Does batching in the standard question-answering pipeline provide a speedup?

Hi there.

I am using the QA pipeline and hoping to get speedup through batching. Basically what I want (this is pseudo code, not exact code; I would appreciate your guidance in doing it right):

       _classifier = pipeline("question-answering", model="deberta")
        result = _classifier(question=["What is the goal?","When did it happen?","Who did it?"], context="Once upon a time many years ago an engineer set up a question answering machine and it was hoped it would run really fast")

So the basic goal is to get this to work at roughly the same speed as a single question, assuming I give it a decent GPU capable of parallelizing the 3 questions.

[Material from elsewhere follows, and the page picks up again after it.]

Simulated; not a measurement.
{"material": "amorphous Sb₄₈Ga₈Te₄₄", "nominal_atomic_percent": {"Ga": 8.0, "Sb": 48.0, "Te": 44.0}, "how_its_cells_were_made": "A learned potential (a NEP) cooled 6 melts of about 100 atoms (starting temperature 1200 K) at 0.7 K/ps, under 0.3 GPa, and another, PET-MAD, annealed them. VASP, in r²SCAN+rVV10 without spin, then relaxed each glass's atoms and volume at 0 K. The melts were cooled under a load, which was chosen to bring six trial glasses near their measured densities. So fast a quench leaves more disorder than a real glass has, and the composition may really crystallise or unmix.", "cell": "Number 1 of 6. One cell's values scatter about the glass's.", "atoms_in_the_cell": {"Ga": 8, "Sb": 48, "Te": 44}, "structure": {"method": "A learned potential's quench, last relaxed in r²SCAN+rVV10 by our DFT code.", "cubic_cell_side_angstrom": 14.949, "positions_angstrom": {"Ga": [[6.41, 9.49, 6.43], [7.07, 9.43, 9.88], [14.16, 8.49, 0.71], [6.07, 8.11, 2.53], [8.25, 12.93, 10.88], [5.31, 6.02, 1.55], [3.54, 2.07, 10.23], [3.07, 9.19, 0.44]], "Sb": [[12.13, 7.1, 12.55], [5.69, 13.09, 4.21], [9.64, 3.47, 8.97], [14.57, 11.93, 8.21], [7.1, 10.23, 13.42], [6.11, 14.43, 14.52], [6.88, 1.46, 12.51], [2.41, 3.09, 0.02], [11.11, 5.65, 14.89], [0.37, 12.06, 3.16], [8.74, 7.36, 14.83], [10.46, 9.4, 1.28], [14.81, 14.31, 14.32], [0.56, 3.71, 5.12], [0.68, 7.14, 7.89], [12.8, 13.16, 1.1], [6.91, 3.27, 7.97], [13.11, 9.94, 9.78], [0.48, 3.6, 12.89], [10.57, 11.16, 7.98], [10.11, 13.87, 4.22], [3.03, 10.09, 9.48], [13.24, 3.61, 6.96], [6.97, 2.07, 3.8], [12.22, 12.91, 6.32], [10.91, 12.64, 13.93], [1.46, 5.52, 1.25], [10.65, 6.17, 8.64], [6.41, 5.21, 10.09], [0.76, 4.44, 9.22], [0.87, 1.34, 1.74], [2.19, 12.84, 0.38], [1.48, 10.12, 6.96], [7.69, 14.52, 2.62], [8.88, 3.64, 2.25], [8.68, 4.21, 11.59], [2.33, 6.13, 11.0], [5.37, 1.87, 1.35], [13.28, 1.57, 10.74], [1.69, 14.19, 6.3], [11.42, 3.13, 4.77], [14.64, 12.06, 12.2], [11.24, 0.0, 8.18], [3.41, 1.33, 5.25], [4.2, 5.69, 5.64], [10.13, 9.53, 5.64], [11.77, 0.57, 2.43], [2.64, 11.85, 4.93]], "Te": [[9.34, 0.15, 11.95], [5.67, 0.52, 10.13], [5.89, 12.43, 11.97], [3.64, 7.23, 8.7], [7.01, 5.09, 5.72], [4.39, 4.04, 11.8], [9.81, 1.53, 0.57], [3.46, 14.87, 13.68], [0.77, 6.49, 5.09], [12.62, 10.11, 14.1], [12.72, 5.14, 10.52], [12.56, 13.74, 10.94], [5.62, 8.33, 11.78], [14.22, 3.58, 2.57], [3.61, 6.72, 14.57], [9.22, 10.48, 11.28], [9.32, 7.01, 11.67], [8.62, 7.61, 2.87], [8.62, 13.25, 8.24], [1.2, 1.2, 11.45], [3.04, 3.17, 7.94], [0.01, 6.76, 13.86], [14.51, 14.56, 4.47], [3.79, 4.45, 3.09], [4.58, 8.4, 4.8], [14.08, 1.06, 7.85], [9.63, 1.25, 6.04], [1.19, 9.13, 2.31], [6.99, 4.37, 0.23], [5.36, 14.64, 6.55], [11.83, 10.91, 3.74], [7.84, 7.84, 7.92], [0.55, 8.72, 10.74], [12.88, 8.49, 7.38], [2.33, 10.76, 13.41], [10.92, 5.73, 5.74], [5.31, 10.3, 1.25], [1.53, 12.86, 10.12], [7.82, 10.94, 4.75], [13.01, 2.49, 13.71], [3.64, 14.84, 2.79], [5.61, 11.11, 8.36], [8.86, 11.87, 0.69], [12.35, 7.1, 2.07]]}}, "density": {"method": "The volume that VASP's r²SCAN+rVV10 gave after the learned potential's quench.", "known_error": "It was about 4% under the measured density in 32 chalcogenide glasses and films.", "g_per_cm3": 5.97}, "thermal_conductivity": {"method": "Calculated by the harmonic theory of Allen and Feldman, in r²SCAN+rVV10 without spin, by our plane-wave PAW DFT code. That relaxed the cell's atoms again at its volume, to 0.003 eV/Å, and found its force constants by perturbation theory, at 420 eV and Γ. They were interpolated to 4×4×4 wavevectors. The long-ranged forces of the Born charges are left out in this cell, where the filled and empty levels at that k-point, which may be a defect's, lie within 0.5 eV, and the levels there are smeared by 0.05 eV. A mode's diffusivity sums its couplings to the others by the heat flux, and we gave that sum's delta function a Gaussian's standard deviation of 0.28 meV, which is four spacings of the lower half of the modes. The modes have Bose–Einstein statistics, and the structure is frozen at every temperature. Anharmonicity, the long free paths of sound waves, any electrons' heat and a film's interfaces are left out.", "known_error": "It usually reads low, and it failed its check on changes. For about 35 chalcogenide glasses and films at room temperature, it gave a median of about 0.75 of the measured value, and 0.6 to 1.15 for eight in ten. Most bulk selenides read about 0.7, as did Ge₂Sb₂Te₅, the best-measured film, while one laboratory's films and two Te-rich glasses mostly read high. It followed the changes among bulk Ge–Ga–Se glasses, but among like tellurides it did worse than assuming none. Other temperatures are unchecked, and many such glasses soften or crystallise below 600 K.", "at_300_k_w_per_m_k": 0.16, "along_x_y_and_z_at_300_k_w_per_m_k": [0.164, 0.156, 0.159], "by_temperature_w_per_m_k": {"100 K": 0.15, "150 K": 0.156, "200 K": 0.158, "250 K": 0.159, "300 K": 0.16, "400 K": 0.16, "500 K": 0.16, "600 K": 0.161}}, "run_times": ["r²SCAN+rVV10 relaxation, perturbation theory and Allen–Feldman sums in our DFT code (100 atoms): 4,401 s on 16 vCPUs (AMD EPYC)."]}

I did search before asking this question I found a few others who have asked it in different ways but not yet answered:

Batched pipeline · Issue #6327 · huggingface/transformers · GitHub

[Benchmark] Pipeline for question answering · Issue #3007 · huggingface/transformers · GitHub

Many thanks for any pointers or help!

In my experience it doesn’t help.
Also, when you look at the code, you can see that once it encode all the given examples, it iterate over them one by one (transformers.pipelines — transformers 4.0.0 documentation):

all_answers = []
for features, example in zip(features_list, examples):
    model_input_names = self.tokenizer.model_input_names + ["input_ids"]
    fw_args = {k: [feature.__dict__[k] for feature in features] for k in model_input_names}

    # Manage tensor allocation on correct device
    with self.device_placement():
        if self.framework == "tf":
            fw_args = {k: tf.constant(v) for (k, v) in fw_args.items()}
            start, end = self.model(fw_args)[:2]
            start, end = start.numpy(), end.numpy()
        else:
            with torch.no_grad():
                # Retrieve the score for the context tokens only (removing question tokens)
                fw_args = {k: torch.tensor(v, device=self.device) for (k, v) in fw_args.items()}
                start, end = self.model(**fw_args)[:2]
                start, end = start.cpu().numpy(), end.cpu().numpy()